A lawsuit filed Thursday in U.S. District Court alleges that The Reserve Fund, Reserve Management Company Inc. and Resrv Partners Inc. failed to deliver money as requested by the Colorado Surplus Asset Fund Trust, or CSAFE.

Officials at the government investment pool requested all $525 million it had in the companies’ primary fund on Sept. 15, the day investment bank Lehman Brothers Holdings Inc. announced it was filing for bankruptcy. The money market lost the $785 million it had invested in Lehman Brothers, and the Securities and Exchange Commission approved the fund’s request to suspend withdrawals effective Sept. 17.

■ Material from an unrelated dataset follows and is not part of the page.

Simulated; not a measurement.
{"step": "cyclo[CH(SiH2)CHCHCHCH]* → cyclo[CH(SiH)CHCHCHCH]* + H*", "face": "NiSi₂(111)", "about": "Part of a network of reactions for the thermal atomic layer deposition of NiSi2 on itself. The slab was cut from the crystal at rev-vdW-DF2's lattice (a = 5.437 Å), and is 10.9 Å thick, with its lowest 50% of atoms held and Si outermost. In rev-vdW-DF2 it had the lowest surface energy of 18 endings of 9 low-index faces that aren't polar, each in its smallest cell, at chemical potentials midway between those of the film's equilibria with its two neighbouring solids. In rev-vdW-DF2's tests of this slab with Cl, CO and an adatom, a finer k-mesh than the energies' moved an energy of adsorption by up to 0.02 eV (2.5%), a wider cell (where the site was the same) by 0.009 eV (1.1%), and more held layers by 0.01 eV (1.2%), where the percentages are of those energies' mean size.", "method": "Plane-wave PAW DFT in our DFT code. rev-vdW-DF2 made the structures and vibrations, from starts that learned potentials proposed, and r²SCAN+rVV10, optB88-vdW and RPBE are single points on those structures. optB88-vdW is close kin to rev-vdW-DF2, so their agreement shows little, and RPBE has no dispersion, so it binds large fragments too weakly. A star marks what is adsorbed. Each fragment is alone in its cell on a clean face, where a film that grows is crowded and rough. Energies are electronic, with no zero-point energy unless they say so. The slab is Ni36Si72, with its lowest 54 atoms held, in a cell of 1.15 nm² by 27.5 Å, with a dipole correction. Its k-mesh is 2×2 shifted for structures and 3×3 shifted for energies, which are extrapolated from a Gaussian smearing of 0.2 eV. Each energy had a search for lower electronic states. rev-vdW-DF2's also tested for a magnet, and the other methods have spin only where it found one. Reactants and products are each at their lowest found, and apart, from runs that aren't among those timed here. Atoms count as bonded within 1.22 times the sum of their covalent radii plus 0.1 Å, and hollows of different stacking aren't told apart.", "search": "The learned potential PET-MAD began 18 scans and 40 guesses with the bonds half made, and refined the lowest, which it also tried at 24 other places. Another learned potential climbed from 32 copies of the lowest tops. DFT tried 2 of the lowest paths, and a lower one may exist. Moves between sites and conformers are taken to be faster than the step. One calculator jumped between all these structures, which is the likely cause of any warning on its trajectory's energy.", "known_errors": ["Against 15 barriers of small molecules on Ru, Rh, Ir and NiAl, derived from measurements (three are those of functionals that match molecular beams, one of them RPBE), the mean absolute error was 0.41 eV (46% of the mean size) in rev-vdW-DF2, 0.50 (55%) in r²SCAN+rVV10, 0.35 (39%) in optB88-vdW and 0.16 (18%) in RPBE. On average rev-vdW-DF2 put the 7 from the gas 0.56 eV (77%) too low, the 5 splittings on the surface 0.29 eV (31%) too low and the 3 recombinations 0.28 eV (22%) too high. In rev-vdW-DF2, 29 differences between them of over 0.2 eV (0.87 on average) were 58% off, and 86% had the right sign. So rev-vdW-DF2 missed our pass mark (0.2 eV and 25%, with differences under 50% off and 85% right in sign). RPBE met it. Trends between faces are barely tested. No measured case had a halogen, a precursor or a large ligand, or was on Mo or a silicide.", "A random 162 steps were searched again on PET-MAD alone, about three times as hard and from another seed. In rev-vdW-DF2 its top was over 0.1 eV lower (about 14% of a typical barrier) in 24, and that much higher in 11. Only 10 of the lower ones were converged saddles that lead to the products, and those were at most 0.5 eV lower.", "As a test of the program alone, VASP made r²SCAN+rVV10 single points on the same structures for 83 steps of smaller fragments without spin. Its barriers differed from our DFT code's by a mean 0.003 eV (0.5% of their mean size), and by at most 0.01."], "outcome": "The top is a saddle that was converged on DFT's forces, with a negative curvature along its mode. DFT relaxations from its two sides gave the structures before and after it.", "top_above_the_reactants_eV": {"rev-vdW-DF2": 0.91, "r²SCAN+rVV10": 0.95, "optB88-vdW": 1.02, "RPBE": 0.97, "range": "0.11 eV, 11% of their mean size (0.11 eV without RPBE)"}, "reaction_energy_eV": {"rev-vdW-DF2": 0.07, "r²SCAN+rVV10": 0.0, "optB88-vdW": 0.12, "RPBE": -0.03, "range": "0.15 eV, of values near zero (0.12 eV without RPBE)", "signs": "too near zero to tell"}, "rates": {"about": "By transition-state theory, at kT/h over the highest in free energy of the top and the two sides, with no tunnelling, diffusion or count of equivalent paths. Where two fragments meet, a constant is per site, and is to be multiplied by both coverages. The adsorbate's atoms vibrate harmonically on a rigid slab, with imaginary modes and those under 50 cm⁻¹ raised to that, which understates the entropy of what is loosely bound.", "°C": [200, 300, 400], "forward": {"rev-vdW-DF2_zero_point_change_to_the_top_eV": -0.08, "rev-vdW-DF2_prefactor_over_the_top_at_300_°C_per_s": "2.3e+12", "log10_rate_constant_per_s": {"rev-vdW-DF2": [3.5, 5.1, 6.2], "r²SCAN+rVV10": [3.0, 4.7, 5.8], "optB88-vdW": [2.3, 4.1, 5.4], "RPBE": [2.8, 4.5, 5.7], "range": [1.2, 1.0, 0.8], "range_without_RPBE": [1.2, 1.0, 0.8]}}, "backward": {"rev-vdW-DF2_zero_point_change_to_the_top_eV": -0.04, "rev-vdW-DF2_prefactor_over_the_top_at_300_°C_per_s": "2.0e+12", "log10_rate_constant_per_s": {"rev-vdW-DF2": [3.7, 5.2, 6.3], "r²SCAN+rVV10": [2.6, 4.3, 5.5], "optB88-vdW": [3.1, 4.8, 5.9], "RPBE": [2.0, 3.8, 5.1], "range": [1.7, 1.4, 1.2], "range_without_RPBE": [1.1, 0.9, 0.8]}}}, "in_rev-vdW-DF2": {"apart": {"cyclo[CH(SiH2)CHCHCHCH]*": "Si to 1 Si; C to 1 Si (×2)", "H*": "H to 1 Si", "cyclo[CH(SiH)CHCHCHCH]*": "Si to 1 Ni and 2 Si; C to 1 Si (×2)"}, "along_the_path": {"before": {"eV_against_the_top_on_the_structures_mesh": -0.89, "parting_Si1–H2_Å": 1.5, "bonded": "Si to 1 Si; C to 1 Si (×2)"}, "top": {"eV_against_the_top_on_the_structures_mesh": 0.0, "parting_Si1–H2_Å": 2.01, "bonded": "Si to 1 Ni and 1 Si; H to 1 Ni and 1 Si; C to 1 Si (×2)"}, "after": {"eV_against_the_top_on_the_structures_mesh": 0.0, "parting_Si1–H2_Å": 2.12, "bonded": "Si to 1 Ni and 1 Si; H to 1 Ni and 1 Si; C to 1 Si (×2)"}}, "at_the_top": {"bonds_to_the_slab_Å": {"Si1–Si(s)": [2.24], "Si1–Ni(s)": [2.39], "H2–Ni(s)": [1.65], "H2–Si(s)": [1.77], "C6–Si(s)": [2.0], "C12–Si(s)": [2.02]}, "own_bonds_Å": {"Si1–H3": 1.5, "Si1–C4": 1.89, "C4–C6": 1.55, "C6–C8": 1.49, "C8–C10": 1.36, "C4–C12": 1.57, "C10–C12": 1.49}, "bader_charge_e": -1.23, "bader_charges_e": {"Si1": 1.42, "C4": -0.66, "C6": -0.53, "C8": -0.06, "C10": -0.05, "C12": -0.51}, "work_function_eV": {"clean": 4.74, "with_it": 4.12}, "d_band_centre_of_the_bonded_atoms_when_clean_eV": -2.67, "largest_move_of_a_slab_atom_Å": 0.28, "wavenumbers_cm-1": "32 121 190 203 246 300 329 351 368 443 530 592 605 690 724 746 765 799 899 907 913 962 993 1028 1042 1083 1138 1156 1223 1225 1237 1301 1522 2120 2860 2949 2953 3083 3103", "structure_Å": "Si1 0.00 0.00 1.67; H2 -0.88 1.64 0.93; H3 0.31 0.99 2.75; C4 -1.13 -1.35 2.34; H5 -0.99 -1.29 3.44; C6 -2.61 -0.98 2.05; H7 -2.96 -0.10 2.63; C8 -3.31 -2.25 2.41; H9 -4.38 -2.31 2.62; C10 -2.46 -3.30 2.41; H11 -2.74 -4.34 2.59; C12 -1.07 -2.89 2.02; H13 -0.28 -3.40 2.59; Ni(s) -0.76 0.77 -0.47; Si(s) 1.42 -0.34 -0.03; Si(s) -0.71 3.19 0.08; Si(s) -2.73 -0.44 0.13; Si(s) -0.73 -3.46 0.12"}}, "doubts": ["Some of these results are doubtful; see the notes after them."], "notes_on_the_results": {"doubts": ["On a rigid slab the saddle has no imaginary mode, so its lowest one is left out of the rates.", "The minimum just after the top is shallow, and lies 0.79 eV above the products apart. The way on from there wasn't followed, so the barrier may be too low."]}, "run_times": ["a search for a fragment's poses with the learned potential PET-MAD (121 atoms): 1,168 s on 16 vCPUs (AMD EPYC).", "a search for a step's saddles with the learned potential PET-MAD (121 atoms): 1,737 s on 16 vCPUs (AMD EPYC).", "rev-vdW-DF2 search for a saddle and its ends in our DFT code, with the learned potential PET-MAD choosing the steps (121 atoms): 1,075 s on 16 vCPUs (AMD EPYC).", "rev-vdW-DF2 relaxation of a slab in our DFT code (108 atoms): 33 s on 16 vCPUs (AMD EPYC).", "rev-vdW-DF2 single point on a slab in our DFT code, with a search for lower electronic states, 3 runs (108 to 121 atoms): 26 to 470 s each on 16 vCPUs (AMD EPYC).", "r²SCAN+rVV10 single point on a slab in our DFT code, with a search for lower electronic states, 2 runs (108 to 121 atoms): 128 to 424 s each on 16 vCPUs (AMD EPYC, Intel Xeon).", "optB88-vdW single point on a slab in our DFT code, with a search for lower electronic states, 2 runs (108 to 121 atoms): 47 to 72 s each on 16 vCPUs (AMD EPYC).", "RPBE single point on a slab in our DFT code, with a search for lower electronic states, 2 runs (108 to 121 atoms): 45 to 70 s each on 16 vCPUs (AMD EPYC, Intel Xeon).", "searches for saddles and their ends with a learned potential, and not DFT (121 atoms): 27 s on one shared H100.", "rev-vdW-DF2 force constants of an adsorbate by finite differences in our DFT code, 3 runs (121 atoms): 447 to 644 s each on 16 vCPUs (AMD EPYC)."]}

Colorado securities regulators are also suing the companies, alleging they violated Colorado’s anti-fraud provisions. A call to the fund after business hours Thursday wasn’t answered, and an attorney representing the companies in the regulators’ lawsuit said he could not comment.

In a statement April 17, the companies said they had distributed 90 percent of their assets and had $4.5 billion remaining. In its lawsuit, CSAFE claims the companies had $62 billion in assets on Sept. 15.

The lawsuit claims the money market companies eventually delivered all but $52 million and failed to meet their obligation by not transferring the money on the day of the request. Money market officials later announced that they had “broke the buck”—meaning the underlying assets fell below $1 for each investor dollar put in—because of soured investments in Lehman Brothers.

Officials with the companies, which pioneered the money market mutual fund nearly four decades ago, are liquidating the fund’s assets.

The Lehman investment represented a small fraction of the fund’s assets, but spooked institutional investors suddenly pulled out huge sums. Their redemptions forced fund managers to unload assets at fire-sale prices amid declining markets.

The investment pool claims in its lawsuit that the delay in eventually receiving its money, which came in four waves over seven months, put at risk critical public services such as police, fire and school districts, along with the credit ratings of hundreds of local governments that depended on the money.

CSAFE helps government entities manage day-to-day cash needs.